The Twins managed a .500 record the rest of the way but never had the same swagger or confidence. The A’s took the division. The loss ended the Twins’ season. It would lead to a 10-year playoff drought and a near-death experience when then-MLB Commissioner Bud Selig tried to contract the Twins out of existence.
That was the worst Minnesota Twins loss I had ever witnessed in person – until yesterday.
On Wednesday, I sat behind home plate with my friend. At least four different times my friend (a California native oblivious to Minnesota sports futility) turned to me and said, “The Twins are going to win this one!” He was particularly happy for me since he had also witnessed the disinterested effort the Twins had produced the day before.
All four times, I responded with something along the lines of, “You don’t know this team or this relief corps; it ain’t over.” When Travis Blankenhorn — manchild who plays double-A defense— muffed a game-ending grounder, my usually phlegmatic friend cursed aloud in disbelief. When Arraez —a second baseman stuck at third — airmailed the game-losing throw, my friend was without words.
When the Twins walked off the field, they weren’t surprised or shocked. They expected the loss, just as I had. That’s the sort of mentality that has led to a disaster of a season we’ve all witnessed.
I love this team, feel horrible for Blankenhorn and Arraez, a hard-nosed hitter who has worked hard to become decent defensively at three different positions. I’ll keep watching the Twins because many of their players can do great things.
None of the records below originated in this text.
{"formula": "triclinic C10H22MnN4O16P4", "sg": "P-1, No. 2", "xc": "r2SCAN+U+rVV10", "nearest neighbours (H–O) [Å]": 0.97, "nearest neighbours (N–H) [Å]": 1.04, "nearest neighbours (H–C) [Å]": 1.07, "nearest neighbours (N–C) [Å]": 1.33, "nearest neighbours (C–O) [Å]": 1.43, "nearest neighbours (P–O) [Å]": 1.50}
{"formula": "triclinic lithium silver zinc chloride (LiAg2ZnCl6)", "sg": "P1, No. 1", "xc": "DFT-r2SCAN", "nearest neighbours (Zn–Cl) [Å]": 2.27, "nearest neighbours (Li–Cl) [Å]": 2.36, "nearest neighbours (Ag–Cl) [Å]": 2.47}
{"formula": "monoclinic La8O3N4", "sg": "C2/m, No. 12", "xc": "DFT-r2SCAN", "nearest neighbours (La–N) [Å]": 2.52, "nearest neighbours (La–O) [Å]": 2.61}
{"formula": "orthorhombic Pb2B5O9I", "sg": "Pnn2, No. 34", "xc": "DFT-r2SCAN", "nearest neighbours (B–O) [Å]": 1.36, "nearest neighbours (Pb–O) [Å]": 2.51, "nearest neighbours (Pb–I) [Å]": 3.16}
DFT results

Crystal	Space group	System	Functional	Remark	Energy of formation [eV per atom]
Sr2NiCu	P63/mmc	-	r2SCAN meta-GGA	-	-0.04
Mn2RuGa3	P4/mmm	-	DFT (PBEsol)	doubtful: it relaxed to a cell whose proportions differ from the given one's by over 8%	-0.16
yttrium(III) selenide	Ia3̄	-	r2SCAN meta-GGA	-	-2.20
Co₆Al₅Ga₃	Pm	Pm site ordering, fraction of unlike pairs = 50%	DFT (PBEsol)	-	-0.44
TiPt₂Si₆	P3̄m1	-	RPA@r2SCAN	-	-0.26
HfZrTiSiS₈	I4̄	-	MACE-MPA-0+D3(BJ) (machine-learned potential)	-	-1.23
MoSbF₆	P3̄	-	DFT-LDA	not the ground state; doubtful: it includes the strain energy of another functional's geometry	-2.32
Cs₂Ba₂STe₂	C2/m	-	DFT-LDA	doubtful: it includes the strain energy of another functional's geometry	-1.42
Ta₂MoO₈	Cmm2	-	SCAN	-	-2.72
TaWO₄	Pmn2₁	-	r2SCAN meta-GGA	-	-2.40
Ce₂MnCuSi₄	Amm2	-	r2SCAN meta-GGA	doubtful: it includes the strain energy of another functional's geometry	-0.54
AgCu₅	P3̄m1	-	rev-vdW-DF2	doubtful: it includes the strain energy of another functional's geometry	0.08
Hf₃Fe₂Cu	P4/mmm	-	r2SCAN meta-GGA	-	-0.14
Rh₂Al₂Si	P3̄m1	-	MACE-MPA-0 (machine-learned potential)	-	-0.80
Co₆RuNi	Pmm2	-	r2SCAN meta-GGA	-	0.06
Ag4SnBi	F-43m	-	r2SCAN+SOC	-	0.13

Computed values

When a C atom (bonded to N and 2 C; C-N 1.36 Å, C-C 1.40 to 1.41 Å) of intact adsorbed benzotriazole on bare α-Al2O3(0001) (coverage 0.73 per nm²) is calculated with PBEsol ΔSCF on r2SCAN+rVV10 geometries (remark: not checked against measurements), the core-level C 1s binding-energy shift (relative to C bonded to N and 2 C in gaseous benzotriazole, 1.38, 1.40 and 1.41 Å from its heavy neighbours) is -0.30 eV.
When O replacing C next to As replacing Si in 4H-SiC (4H polytype, charge +1, on the C site with 4 Si at 1.88 to 1.90 Å and the Si site with 4 C at 1.88 to 1.89 Å, atom: C with 3 Si at 1.85 to 1.90 Å and 1 As at 1.97 Å, 2.0 Å from the defect) is calculated with PBEsol ΔSCF on r2SCAN geometries (remark: such values missed their lab check), the C 1s core-level shift relative to the same site in the perfect crystal is 0.58 eV and the C 1s binding energy minus its site-averaged value in the defect-free lattice is 0.56 eV.
We ran HSE06 ΔSCF on r2SCAN+rVV10 geometries on a C atom (in a molecule with no bond to the surface; bonded to 3 F and C) of intact adsorbed CF3COOH on amorphous SiO2 surface at a coverage of 4.1 Si-CH3 groups per nm² (surface concentration Γ = 0.69 nm⁻²) (remark: not checked against measurements; one small patch, and a learned potential made the glass) and found that its ΔBE(C 1s) vs. C bonded to 3 F and C in CF3COOH(g) is -1.32 eV.
When a C atom (bonded to 2 H, C and S) of intact adsorbed BuSH on hydroxylated m-HfO2(-111) slab with 2.3 singly coordinated and 2.3 bridge-bonded OH groups per nm² of surface (surface concentration Γ = 0.76 nm⁻²) is calculated with HSE06 ΔSCF on r2SCAN+rVV10 geometries (remark: not checked against measurements), the core-level C 1s binding-energy shift (relative to C bonded to 2 H, C and S in gaseous BuSH) is -0.74 eV.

Simulation summary

Sc₃AlO₆ (space group No. 148)
functional: DFT-HSE06
net spin moment: 0.00 μ_B/atom

Ca5SiO4(PO4)2 (space group P212121)
functional: DFT-r2SCAN
net spin moment: 0.00 μ_B/atom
Simulation summary

[PBEsol] Ti2Cl3Br3, atomically thin sheet, biaxial in-plane strain ε = +1%: max. atomic spin moment ms = 0.733 μ_B, E(ε) − E(0) = 0.273 meV/atom, mean normal membrane stress (tension positive) = 0.376 N/m
[r2SCAN] CrCsSiO4 (No. 62): max. atomic spin moment ms = 2.780 μ_B
[rVV10] VTe (Cmcm): max. atomic spin moment ms = 1.892 μ_B
[LDA] MnTiO4 (Cmmm), +1.6% biaxial strain in the (100) plane: max. atomic spin moment ms = 2.495 μ_B, E(ε) − E(0) = 8.723 meV/atom, average in-plane stress (σxx + σyy)/2 (tensile > 0) = 9.373 GPa
[PBEsol] TiAgCs2F6 (No. 225), in the Rb2AgTiF6 lattice: max. atomic spin moment ms = 0.884 μ_B
[HSE03] CuInSn2O6 (Amm2): max. atomic spin moment ms = 0.041 μ_B
[revTPSS] TaVO4 (No. 109): max. atomic spin moment ms = 1.751 μ_B
[PBEsol] MnPS3, atomically thin sheet (remark: not the ground state): max. atomic spin moment ms = 4.038 μ_B
[PBEsol] CrCuO2 (No. 12): max. atomic spin moment ms = 2.733 μ_B [expt.: CrCuO2 (R-3m): ordered moment 2.8 μB (for Cr, give or take 0.2, the largest moment of an elliptical helix, at 5 K, by neutron diffraction, on a single crystal)]
[WC] ErSb (No. 225), in the ErAs lattice: max. atomic spin moment ms = 2.594 μ_B [expt.: unstrained ErSb (NaCl type): ordered moment 7 μB (for Er, low temperature, neutron diffraction)]
[r2SCAN] NbTi2HfO8 (No. 65): max. atomic spin moment ms = 0.333 μ_B
[PBE] Mn2CaAs2 (No. 164), +1% (0001) biaxial strain: max. atomic spin moment ms = 3.675 μ_B, E(ε) − E(0) = 1.221 meV/atom, average in-plane stress (σxx + σyy)/2 (tensile > 0) = 1.101 GPa
[r2SCAN] FeRbF4 (No. 123): max. atomic spin moment ms = 3.945 μ_B
[PBEsol] MnCsI3 (No. 194), +2% (0001) biaxial strain: max. atomic spin moment ms = 4.322 μ_B [expt.: unstrained MnCsI3 (P63/mmc): ordered moment 3.7 μB (powder, for Mn, neutron diffraction)]
[r2SCAN] V2CuAs2O10 (No. 14): max. atomic spin moment ms = 1.020 μ_B
[PBEsol] Ti2SrB2O7 (No. 155), under uniaxial strain of +3% in the [11-20] direction, other dimensions fixed: max. atomic spin moment ms = 0.876 μ_B, E(ε) − E(0) = 5.056 meV/atom, uniaxial stress (tension positive) = 3.696 GPa
[PBE] NbVBa2O6 (No. 123), uniaxial [001] strain of +1.5% (remark: doubtful): max. atomic spin moment ms = 1.378 μ_B
[PBE+U] Cr3MoSr4O12 (No. 123): max. atomic spin moment ms = 2.850 μ_B
[PBE] Co2ReSi7 (No. 63): max. atomic spin moment ms = 0.000 μ_B
[PBEsol+D3] BiPrSe2Cl2 (No. 99): max. atomic spin moment ms = 2.231 μ_B
[AM05] Ru2CaSrO6 (No. 38), under uniaxial strain of +1.6% in the [001] direction, other dimensions fixed (remark: doubtful): max. atomic spin moment ms = 0.000 μ_B
[LDA] Fe3Y (No. 166), uniaxial [0001] strain of +1.5% (remark: doubtful: the result may owe much to the strain of another method's geometry): max. atomic spin moment ms = 2.228 μ_B [expt.: unstrained Fe3Y (R-3m): ordered moment 1.77 μB (polycrystal, for Fe, 2 K, mean over Fe sites)]
[PBEsol] BaMnO3 (P63cm), -0.5% uniaxial strain along [0001]: max. atomic spin moment ms = 2.695 μ_B, E(ε) − E(0) = 0.316 meV/atom, uniaxial stress (tension positive) = -1.093 GPa [expt.: BaMnO3 (P63cm): ordered moment 1.31 μB (for Mn, at 1.7 K, by neutron diffraction, on a powder)]
[PBEsol] monoclinic WNiO4, uniaxial [001] strain of -2.4%: max. atomic spin moment ms = 1.506 μ_B, E(ε) − E(0) = 4.765 meV/atom, uniaxial stress (tension positive) = -5.848 GPa [expt.: WNiO4 (P2/c): ordered moment 2.25 μB (for Ni, by neutron diffraction, on a single crystal)]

First-principles data

Crystal	Space group	Case	measured	Theory	Mean atomic volume [A^3/atom]
ZrMn4P2	Cmmm	-	-	DFT-r2SCAN	13
SiB3O6	C2	-	-	DFT-PBE	29
LiSrAs	P63/mmc	-	LiSrAs (Pnma): volume 23.13 Å³/atom (295 K, diffraction)	DFT-r2SCAN	24
BaPa2O6	P4/mmm	-	-	DFT-r2SCAN	18
infinite-layer CaCuO2	-	-	-	DFT-HSE06	12
Ag2MoCl4	P4/mcc	-	-	r2SCAN+U+rVV10	24
Mn2PdPt	I4/mmm	-	-	DFT-r2SCAN	15
Si15H4	F-43m	-	-	DFT-PBE	18
KBaYWO6	F-43m	-	-	DFT-r2SCAN	14
Y2SeS2	Immm	-	-	DFT-r2SCAN	28
TmMg3TlPb3	R-3m	-	-	DFT-r2SCAN	26
CsLi4GaO4	C2221	-	-	DFT-PBE	13
Ti2MoB6	P6/mmm	-	-	DFT-r2SCAN	9
Na2Ca2O3	I41md	-	-	DFT-PBE	17
iodosyl trifluoride	Cm	-	-	DFT-r2SCAN	16
Y2BeB2O7	P-421m	-	-	DFT-HSE06	10
Cs2VAsO5	Pma2	-	-	DFT-r2SCAN	21
Rh3Sn	I4/mmm	-	-	DFT-r2SCAN	15
TiCrAl6	P4/mmm	-	-	DFT-r2SCAN	15
Cu4VCl7	F-43m	-	-	r2SCAN+U	23
Zr2Tl3C	P63/mmc	nonmagnetic calculation	-	DFT-r2SCAN	22
sodium chloride	-	-	volume 22.19 Å³/atom (diffraction)	DFT (LDA)	20
Ti5Te4	I4/m	-	volume 21.65 Å³/atom (diffraction)	DFT-PBEsol	21
LaZnNS	P63mc	-	-	DFT-HSE06	19
LaYOs4Si4	P4/nmm	-	-	DFT-r2SCAN	17
(N4H4)(Cl2)2	P-1	-	-	r2SCAN+rVV10	14
CoMn2MoO6	R3	-	-	r2SCAN+U	11
lithium carbonate	P42mc	-	Li2CO3 (C2/c): volume 9.74 Å³/atom (diffraction)	DFT-HSE06	11
tetragonal perovskite potassium niobate	-	-	volume 12.98 Å³/atom (diffraction)	r2SCAN+rVV10	13
CaH(NH2)	P21/c	-	-	DFT-r2SCAN	12
Rb3NCl6	Immm	-	-	DFT-r2SCAN	33
YZnPO	R-3m	-	-	r2SCAN+rVV10	16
First-principles data

When Al4GaP3Se3 (Pmm2) is calculated with LDA, the m_h* (harmonic average over directions) is 0.686 m_0 and the mixing enthalpy with respect to Pmm2 Ga5P3Se3 and Pmm2 Al5P3Se3 is -7.466 meV atom⁻¹.

When antiperovskite La3InO (Pm-3m, #221) is calculated with PBEsol, the isotropically averaged Drude plasma energy is 3.933 eV, the orientationally averaged ρλ figure of merit is 17.23 10⁻¹⁶ Ω m², the Voigt-Reuss-Hill Poisson ratio ν_VRH is 0.271, the polycrystalline longitudinal sound velocity is 4.183 km s⁻¹, the speed of sound (shear waves, polycrystal) is 2.346 km s⁻¹ and the θ_D^el is 265.2 K.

DFT results

MgH2CdO2Cl2 in P3m1 / TPSS / average volume per atom: 14.5 Å³ per atom
Al5P2AsSb2 in I-4m2 / revTPSS / average volume per atom: 24.3 Å³ per atom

Calculated properties

Within DFT (PBEsol), monoclinic Na2YBiO4 (space group P2/m) (at a pressure of 5 GPa) is found to have a lowest zone-center optical phonon frequency (negative if imaginary) of 76.87 cm-1, a ⟨ε∞⟩ of 4.568 and a direction-averaged n(0) of 2.137.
DFT results

formula	method	remark	standard deviation over sites of the effective correlation energy U [eV]
substitutional nitrogen impurity (N_O) in amorphous In-Ga-Zn-O of composition In:Ga:Zn = 3:2:1	HSE06	a learned potential made the glass; not checked against measurements, and a related check on crystals missed; a single hole may be bound too weakly	0.31
nitrogen incorporated in place of oxygen in an amorphous In-Ga-O network (In-to-Ga ratio of 1 to 1)	HISS	a learned potential made the glass; not checked against measurements, and a related check on crystals missed; a single hole may be bound too weakly	0.70
oxygen interstitial defect in amorphous In-Ga-Zn oxide of metal composition In:Ga:Zn = 4:1:1	HSE06 (relaxed in HSE06)	a learned potential made the glass; not checked against measurements, and a related check on crystals missed	0.41
interstitial O in amorphous In-Ga-O with an In/Ga atomic ratio of 1/5	HSE06 (relaxed in HSE06)	a learned potential made the glass; not checked against measurements, and a related check on crystals missed	0.29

DFT results

Ni<sub>2</sub>AlSi<sub>3</sub> [#115], spin-orbit: if heavy / r²SCAN / r2SCAN resistivity of a square wire of width 8 nm at 300 K, including any spin-orbit correction: 18.9 uOhm cm
Y<sub>4</sub>ZnS<sub>3</sub> [#221], spin-orbit: if heavy / r²SCAN / r2SCAN resistivity of a square wire of width 8 nm at 300 K, including any spin-orbit correction: 75.7 uOhm cm
SrMg<sub>3</sub>Zn<sub>2</sub> [#191] / r²SCAN / r2SCAN resistivity of a square wire of width 8 nm at 300 K, including any spin-orbit correction: 22.7 uOhm cm / τ<sub>Drude</sub> (300 K, r2SCAN, SOC-corrected where applicable): 11.5 fs / electron-phonon resistivity at 77 K in the Ziman approximation: 3.53 uOhm cm / Drude plasma frequency from r2SCAN, SOC-corrected where applicable: 4.64 eV / r2SCAN phonon-limited temperature coefficient of resistivity α at 300 K with any correction for spin-orbit coupling: 0.355 % per K / resistivity along the most resistive direction divided by that along the least resistive (r²SCAN, any spin-orbit correction included): 1.61
Mg<sub>2</sub>Ti<sub>3</sub>AlB<sub>12</sub> [#191], spin-orbit: if heavy / r²SCAN / r2SCAN resistivity of a square wire of width 8 nm at 300 K, including any spin-orbit correction: 17.5 uOhm cm
CoNi<sub>2</sub>Ga<sub>2</sub>Ge [#38], spin-orbit: if heavy / r²SCAN / r2SCAN resistivity of a square wire of width 8 nm at 300 K, including any spin-orbit correction: 5.1 uOhm cm
YSc<sub>2</sub>Ti<sub>3</sub>B<sub>12</sub> [#191], spin-orbit: if heavy / r²SCAN / r2SCAN resistivity of a square wire of width 8 nm at 300 K, including any spin-orbit correction: 18.2 uOhm cm
Ti<sub>3</sub>O<sub>2</sub> [#167], spin-orbit: if heavy / r²SCAN / r2SCAN resistivity of a square wire of width 8 nm at 300 K, including any spin-orbit correction: 88.5 uOhm cm
Y<sub>2</sub>Zr<sub>3</sub>Ru<sub>2</sub> [#15], spin-orbit: if heavy / r²SCAN / r2SCAN resistivity of a square wire of width 8 nm at 300 K, including any spin-orbit correction: 203.7 uOhm cm
Li<sub>2</sub>H [#166], spin-orbit: if heavy / r²SCAN / r2SCAN resistivity of a square wire of width 8 nm at 300 K, including any spin-orbit correction: 28.3 uOhm cm
Fe<sub>4</sub>Co<sub>4</sub>GaAl<sub>4</sub>Si<sub>3</sub> [#215], spin-orbit: if heavy / r²SCAN / r2SCAN resistivity of a square wire of width 8 nm at 300 K, including any spin-orbit correction: 29.7 uOhm cm
Sc<sub>3</sub>Se<sub>4</sub> [#12], spin-orbit: if heavy / r²SCAN / r2SCAN resistivity of a square wire of width 8 nm at 300 K, including any spin-orbit correction: 55.1 uOhm cm
TiNbMo<sub>2</sub>N<sub>2</sub> [#99], spin-orbit: if heavy / r²SCAN / r2SCAN resistivity of a square wire of width 8 nm at 300 K, including any spin-orbit correction: 31.0 uOhm cm
NbGe2 [P6222], spin-orbit: if heavy / r²SCAN / r2SCAN resistivity of a square wire of width 8 nm at 300 K, including any spin-orbit correction: 58.2 uOhm cm
CaY<sub>2</sub>Cu<sub>15</sub> [#191], spin-orbit: if heavy / r²SCAN / r2SCAN resistivity of a square wire of width 8 nm at 300 K, including any spin-orbit correction: 12.2 uOhm cm
ScMg<sub>2</sub>AlB<sub>8</sub> [#191], spin-orbit: if heavy / r²SCAN / r2SCAN resistivity of a square wire of width 8 nm at 300 K, including any spin-orbit correction: 19.1 uOhm cm
ScGe<sub>2</sub> [#63], spin-orbit: if heavy / r²SCAN / r2SCAN resistivity of a square wire of width 8 nm at 300 K, including any spin-orbit correction: 24.4 uOhm cm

Calculated properties

CuMnSb2 (No. 164); r²SCAN; mean Bader basin volume (Mn) 13.0 Å³; mean Bader basin volume (Cu) 14.1 Å³; mean Bader basin volume (Sb) 26.9 Å³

I semi-heckled Josh Donaldson prior to his first AB on Wednesday; he heard me then launched a homerun on the first pitch he saw. Buxton’s game in the outfield and batter’s box is always a thing to behold; a 40-year-old who could barely walk blasted two monster homeruns.
But this team is done. Anyone suggesting this team is a playoff team is blind and lobotomized. They are terrible, and they expect to play terribly. Those are just the facts.
David Weinshilboum, who survived 4-20 despite lots of second-hand smoke, is on Twitter. Follow weinshie to watch him clap back the baseball Twitter establishment.




Nuts to that. The 1991 Twins started the season 2-9. 2006 Twins were 12 games back in August and had been written off by Mike and Mike in early June. We are 4 games behind in April to Kansas City. I can only assume anyone writing off the Twins at this point is new to the game. 

Also, I remember the 2009 loss to Oakland after leading 12-2 and losing 14-13. That was worse at the time.

 

Please explain why anyone who still thinks they will make the playoffs is “blind and lobotomized.” The A’s and Mariners are both 12-7 and 11-7, with the two best records in the AL by a country mile. Surely they will meet in the Championship Series, right?

 

 

 

Please explain why anyone who still thinks they will make the playoffs is “blind and lobotomized.” The A’s and Mariners are both 12-7 and 11-7, with the two best records in the AL by a country mile. Surely they will meet in the Championship Series, right?

The Twins are playing horribly and are ill equipped to make a run because of talent (visible) and psychology (body language and seeing how they respond to adversity). It's sort of like the Chauvin trial: believe what you've seen. I do; this team is done. If you disagree I'm happy to make it interesting bet-wise; unlike the shills on ESPN, I put my $ where my mouth is.

 

Nuts to that. The 1991 Twins started the season 2-9. 2006 Twins were 12 games back in August and had been written off by Mike and Mike in early June. We are 4 games behind in April to Kansas City. I can only assume anyone writing off the Twins at this point is new to the game. 

Also, I remember the 2009 loss to Oakland after leading 12-2 and losing 14-13. That was worse at the time.

Hey Dante, 

Not sure what you've been watching, but I know terrible baseball when I see it. This team is bad in a litany of ways, and much different than past poor-record Twins teams. They ain't making the playoffs. Periodt. Happy to tell you "I told you so" in August. Peace.